Jan 24 2014 / 7:46 pm

“…here we are, with the lofty, pizza-challenged mayor of New York City, right after a landslide election, caught keeping a speech to AIPAC off his public itinerary and barring any press coverage of it. Weird, innit? What would he have to hide? Well here’s an audio of the speech that AIPAC, according to De Blasio, asked him to keep top-secret…”

By Andrew Sullivan.

The Dish, January 24, 2014 –If you were to describe the Israel lobby as a secretive group that enforces the policies of the Israeli government on American politicians in private gatherings, you would be called an anti-Semite. The idea that the Israel lobby is secretive and underhand plays into ancient anti-Semitic tropes. If you were to say about AIPAC that “a lobby is a night flower, it thrives in the dark and dies in the sun,” you would be regarded as an anti-Semite for the same reasons. If you were to note that an AIPAC official once responded to the idea that the lobby had been weakened by pushing a napkin across a table and said “You see this napkin? In twenty-four hours, we could have the signatures of seventy senators on this napkin,” you would be called an anti-Semite. If you were to claim that AIPAC was “the most effective general interest group … across the entire planet,” you would be suspected of anti-Semitic tendencies. (The source for these varied quotes is here.)

And if you were to say that AIPAC was so powerful it could get a left-liberal mayor of New York to give a speech so fulsome in its cravenness and excess it adds whole universes of meaning to the word “pander” and also insist that it be kept secret, even to the extent of hauling a reporter out of the hall, then all bets would be off. Why, after all, should AIPAC be in any way secretive about its completely legitimate, even civic-minded, lobbying of American public officials on behalf of the interests of a foreign government? The very idea is anti-Semitic, is it not? Why should any defender of Israelwant to keep his remarks private? Even if you found nothing in the speech faintly controversial, why on earth the secrecy?
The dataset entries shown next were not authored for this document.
Calculated properties

We ran r²SCAN+rVV10 on the orthorhombic LiC(011)/cubic MnSe(100) interface and found that its work of separation is 0.588 J/m², its shortest distance across is 2.28 Å and its interface dipole is -2.03 eV. We ran r²SCAN+rVV10 on the trigonal Ta2C(01-11)/hexagonal Cr2AlC(0001) interface and found that its work of separation is 5.00 J/m², its shortest distance across is 2.17 Å and its contact potential is -0.155 eV. We ran r²SCAN+rVV10 on the fcc Pb(111)/fcc Cu(100) interface, coincidence cell 2 and found that its work of separation is 1.90 J/m², its shortest distance across is 2.68 Å and its contact potential is -0.860 eV. We ran r²SCAN+rVV10 on the Pb(111)–TiO2-terminated cubic perovskite-type SrTiO3(001) interface (remark: this method failed a lab check: a work of adhesion's change between two substrates) and found that its work of separation is 0.580 J/m², its work of adhesion (at most twice the metal's surface energy) is 0.581 J/m² and its contact angle is 75.7 degrees. We ran r²SCAN+rVV10 on Fm-3m ZrO2(110) on Fm-3m KI(110), fit 4 and found that its work of separation is 0.450 J/m², its shortest distance across is 2.51 Å and its interface dipole is -0.160 eV. When the antifluorite Ir2P(111)/rhombohedral Ti2O3(0001) interface, coincidence cell 2 is calculated with r²SCAN+rVV10, the work of separation is 2.54 J/m² and the shortest distance across is 2.27 Å. We ran r²SCAN+rVV10 on the orthorhombic CaTiO3(010)/cubic ZnS(100) interface, coincidence cell 2 and found that its work of separation is 1.16 J/m², its shortest distance across is 1.92 Å and its interface dipole is -2.37 eV. We ran r²SCAN+rVV10 on the cubic Yb(111)/cubic NbC(100) interface and found that its work of separation is 2.27 J/m², its shortest distance across is 2.45 Å and its contact potential is -0.827 eV. We ran r²SCAN+rVV10 on the Cu(001)–X1 oxyorthosilicate-type La2SiO5(−101) interface (remark: this method failed a lab check: a work of adhesion's change between two substrates) and found that its work of separation is 1.02 J/m², its work of adhesion (at most twice the metal's surface energy) is 1.02 J/m² and its contact angle is 120 degrees. We ran r²SCAN+rVV10 on two-layer MoZnTeO6 and found that its work of separation is 0.526 J/m², its shear stiffness is 44.8 GPa/nm and its gap between the layers' outermost nuclei is 1.28 Å. We ran r²SCAN+rVV10 on P6/mmm YSi2(10-11) on P63/mmc Ta2GaC(0001) and found that its work of separation is 3.76 J/m², its shortest distance across is 2.55 Å and its contact potential is -0.965 eV. We ran r²SCAN+rVV10 on two-layer Hf3Te2 (remark: this method failed a lab check: work of separation) and found that its work of separation is 0.451 J/m².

(2×1)-reconstructed Si(100) surface with each dimer atom capped by one H, Cl atom (bonded to Si of the surface) of reacted ClF3 (split into Cl (on Si) and 3 × F (on Si)), 0.85 nm⁻² coverage by r2SCAN on r2SCAN+rVV10 geometries (remark: other products may be lower) → ground-state partial charge on Cl from Bader analysis -0.74 e, final-state Bader charge of Cl, including the core-hole charge 0.00 e, gain in QTAIM electron population of the adsorbate due to the core hole (exaggerates the charge transfer) 0.27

Calculated properties

The (100) surface of Hf3PSe3 in I4132 was studied in r2SCAN+rVV10, where its E_surf equals 0.84 J m⁻².

Within r2SCAN meta-GGA, a (105) slab of palladium indium germanide Pd₇InGe₂ in I4/mmm is found to have an E_surf of 1.38 J m⁻².

A (100) slab of hafnium tantalum selenide HfTaSe₄ in C2/m was studied in vdW-DF-cx, where its E_surf equals 0.20 J m⁻².

Within r2SCAN meta-GGA, a (213̄1) slab of titanium niobium oxide Ti₂NbO₆ in P3̄1m is found to have an E_surf of 1.00 J m⁻².

Within rev-vdW-DF2, a (0001) slab of niobium molybdenum sulfide NbMoS₄ in P6̄m2 is found to have an E_surf of 0.20 J m⁻².

Within DFT (PBEsol), the (331) surface of MgNi2Sb in Fm-3m (no spin) (remark: perhaps lowered by a distortion) is found to have an E_surf of 0.99 J m⁻².

Within r2SCAN meta-GGA, the (310) surface of Pb4ZrTi3O12 in I4mm is found to have an E_surf of 0.93 J m⁻².

Within r2SCAN meta-GGA, a (112) slab of CsUO₃F in P2₁/m is found to have an E_surf of 0.31 J m⁻².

DFT results

Compound; Symmetry; Case; Method; Result
monoclinic In5N2As2Sb; Cm; -; PET-MAD-S 1.6 (machine-learned potential); bulk modulus 72 GPa
orthorhombic FeIrB; Fdd2; neutral interstitial C (C_{i}), 24-atom cell, from the pure elements; r2SCAN; formation energy 2.09 eV
triclinic TeSeF; P-1; -; SCAN+rVV10; calculated band gap 0.00 eV
V5Si; Cmmm; (100) surface, 4.1 Å film; r2SCAN; work function 4.56 eV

antipolar o-HfO2 (Pbca) with 6.25% Al cation substitution compensated by 1.56% vacancies on the O sublattice, -3% biaxial strain relative to the polar phase's (001) plane, lowest-energy orientation for this phase, one Hf30Al2O63 SQS cell by r2SCAN+rVV10 (remark: not checked against measurements) => calculated band gap (counting any defect levels) 4.14 eV
anatase (TiO2)_8 containing 3 substitutional Si at Ti positions, P2, one SQS, σij = 0 by HSE06 on r2SCAN+rVV10 geometries (remark: not checked against measurements) => calculated band gap 3.65 eV
ZrO2 in the tetragonal P42/nmc phase with 6.25% lanthanum and 6.25% niobium substitution on the cation sublattice, zero external stress, random alloy modelled by one Zr28La2Nb2O64 SQS by DFT (PBEsol) (remark: not checked against measurements) => calculated band gap (counting any defect levels) 3.29 eV
wurtzite ZnO with Be on 8.33% of the cation sites, (0001) film at +1% biaxial strain, one quasi-random Zn44Be4O48 cell by r2SCAN+rVV10 (remark: the same calculation in HSE06 missed its lab check) => calculated band gap (counting any defect levels) 1.47 eV
antipolar orthorhombic (Pbca) HfO2 doped with 3.12 cat.% Te, zero external stress, random alloy modelled by one Hf31TeO64 SQS by DFT-LDA (remark: not checked against measurements) => calculated band gap (counting any defect levels) 3.28 eV
h-BN-like GaN with 12.5% Ge and 4.17% compensating vacancies on the cation sublattice, constrained to be planar, zero external stress, random alloy modelled by one Ga40Ge6N48 SQS by r2SCAN meta-GGA (remark: the same calculation in HSE06 missed its lab check) => calculated band gap (counting any defect levels) 1.63 eV
AlN with 16.7% cation-site Sc doping in the layered-hexagonal (h-BN-type) phase, layers held planar, on a wurtzite-phase (0001) template at 0% epitaxial strain, single quasirandom Al40Sc8N48 supercell by DFT (PBEsol) (remark: the same calculation in HSE06 missed its lab check) => calculated band gap (counting any defect levels) 1.93 eV
tetragonal (P42/nmc) ZrO2 doped with 25 at.% Ge (cation basis), zero external stress, random alloy modelled by one Zr24Ge8O64 SQS by DFT-LDA (remark: not checked against measurements; the tetragonal cell is distorted, and is tetragonal only on average) => calculated band gap (counting any defect levels) 3.13 eV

rev-vdW-DF2 predicts that CH<sub>2</sub>CH adsorbed on Ir(111) with an C precoverage of 3.9 nm⁻² (1.03 nm² cell) (remark: the search may have missed a lower arrangement of the layer) has a shortest bond from adsorbate C to surface Ir of 2.09 Å, a C-H bond length within the adsorbate of 1.10 Å and a C-C bond length within the adsorbate of 1.48 Å.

And yet here we are, with the lofty, pizza-challenged mayor of New York City, right after a landslide election, caught keeping a speech to AIPAC off his public itinerary and barring any press coverage of it. Weird, innit? What would he have to hide? Well here’s an audio of the speech that AIPAC, according to De Blasio, asked him to keep top-secret:

I’m not sure if that is the entirety of the speech, but let’s just note a few things. First up:

There is a philosophical grounding to my belief in Israel and it is my belief, it is our obligation, to defend Israel, but it is also something that is elemental to being an American because there is no greater ally on earth, and that’s something we can say proudly.

“No greater ally on earth”.

Just ponder that remark for a bit. How many troops did Israel send to fight with Americans in Iraq? None. Forty other countries did, led by the UK, Australia, and Poland. How many troops did Israel send to fight with Americans in Afghanistan? None. Fifty-nine other countries helped, also led by the UK. In both cases, this “greatest ally on earth” would have been extraordinarily counter-productive if it had been involved. That’s how useful an ally the country is in confronting our common enemies. Which allied defense minister recently publicly said of an internal security plan for the West Bank, shared confidentially among allies, that it was “not worth the paper it was written on” and that “the only thing that can ‘save us’ is for John Kerry to win a Nobel Prize and leave us in peace.” Israel’s. Which allied prime minister in recent years took the extraordinary step of lecturing the American president in front of the world press in the White House itself? Israel’s. I cannot think of any allied prime minister ever thinking about doing the same.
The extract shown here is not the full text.